Create a context which perpetuates fear and shock conditioning of the mind. It’s the same psychological hack used in horror movies - the backdrop is created to spread fear and shock in order to make the climax intense and engaging.

Pump the adrenaline of your audience by showing them something unexpected or scary as fear is one of the most powerful unconditional stimuli which triggers instant attention. But be careful of not falling prey to using unethical fear tactics, that might backfire.

Say you are highlighting the ill effects of obesity among children. In the middle of the presentation, you show an image which highlights the grave dangers that obese kids inherit, shocking as it may be, you have caught everyone’s attention.



  • Fear and shock are instant attention grabbers
  • Express what you can save over what you can give

4. Data storytelling

Numbers tell a story in a clear and convincing way. They make your presentation seem authentic and creates an instant connect with the audience. Weave your story with data in such a way that it looks genuine, and at the same time, it does not bore the audience with overwhelming numbers and charts.

Visuals amplify the effect of both your narrative and data. It helps you to register certain insights in the minds of the audience. Charts and graphs present data in beautiful variant patterns, which otherwise would have been lost in the vastness of complex tables.

To facilitate data storytelling through charts and graphs, use Google Sheets. It provides a host of options, where you can customise charts according to your needs. Moreover, share these charts with your audience members and encourage them to participate in the storytelling process.

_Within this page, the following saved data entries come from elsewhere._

First-principles data

Compound & Symmetry & Functional & Formation energy [eV/atom] \\
\hline
Hf2TaVC4 & I4/mmm & PET-OMat-S (machine-learned potential) & -0.72 \\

Computed values

- corundum (Al2O3), chlorine–germanium complex (ClO–GeAl), charge 0, atom: Al with 5 O at 1.79 to 2.01 Å and 1 Cl at 2.13 Å, 2.1 Å from the defect: r2SCAN ΔSCF (remark: such values missed their lab check, which had only other elements) change in aluminum 2p binding energy from its perfect-crystal value 0.01 eV, initial-state term of ΔEB(Al 2p) (defective minus perfect crystal) 0.16 eV, screening contribution to the Al 2p binding-energy shift with respect to the pristine crystal -0.15 eV
- wurtzite AlN (P63mc), Sn on Al's site, charge -1, atom: Al with 5 N at 1.95 to 2.04 Å, 4.7 Å from the defect: r2SCAN ΔSCF (remark: such values missed their lab check, which had only other elements) change in aluminum 2p binding energy from its perfect-crystal value -0.71 eV, initial-state term of ΔEB(Al 2p) (defective minus perfect crystal) -0.58 eV, screening contribution to the Al 2p binding-energy shift with respect to the pristine crystal -0.13 eV
- a-Al2O3/a-SiO2 stack, Al atom (bonded to 4 O at 1.70 to 1.80 Å; 2.3 Å from the defect's centre; at the interface) at interstitial H (charge +1; 1.5 Å into the amorphous SiO2 from the interface) in a stack: HSE06 ΔSCF (remark: atoms' shifts narrowly missed their lab check; one small model of the interface; includes a wider rearrangement of the stack; the frozen core made Al's shifts 12% off in test molecules; not converged with the cell's size) Al 2p core-level shift relative to the same atom in the defect-free structure 0.36 eV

Or you could include a Glisser poll, and ask your audience to interact. This method is also an excellent way to gather valuable data on your participants, for post presentation follow up or simply to improve the content for future use.


  • Use data wisely, do not clutter your presentation with too many visuals
  • Create a narrative which fully justifies the data. A distortion in your storytelling and your charts can make it difficult for everyone to understand the relevance of the data

5. Set the right amount of expectation

The anchoring effect props people to base their decisions on the first piece of information they get. It’s a popular tactic used by marketers to attract consumer’s attention.

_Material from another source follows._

perovskite KTO, (110) in-plane biaxial strain of -0.75%
functional: WC
energy relative to the unstrained cell: 1.907 meV/atom
mean in-plane stress, positive in tension: -3.210 GPa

Initially, give information that will anchor the expectation, from where you can offer more insights which might exceed their expectation, therein lies the opportunity to kindle audience’s attention.

Say, you are giving a product presentation to prospects, to make it engaging, first market the features (that’s your anchor), and then immediately give benefits. The reason this works is that a good piece of information is preceded with a better one, which communicates a higher value than expected.


Make your presentation relative, not absolute. You don’t want your audience to think you are the best presenter in the world, the expectations can be overwhelming, but, being the best presenter in your team, that’s a safe zone.

Winding up

To deliver a top-notch presentation, the first thing you need to do is to be seen, use the above psychological hacks to catch your audiences attention. After that, it’s important to build trust, it makes your presentation seem more legitimate. And finally, engage them - use emotions, data or just your natural charm to keep them hooked through the entire presentation.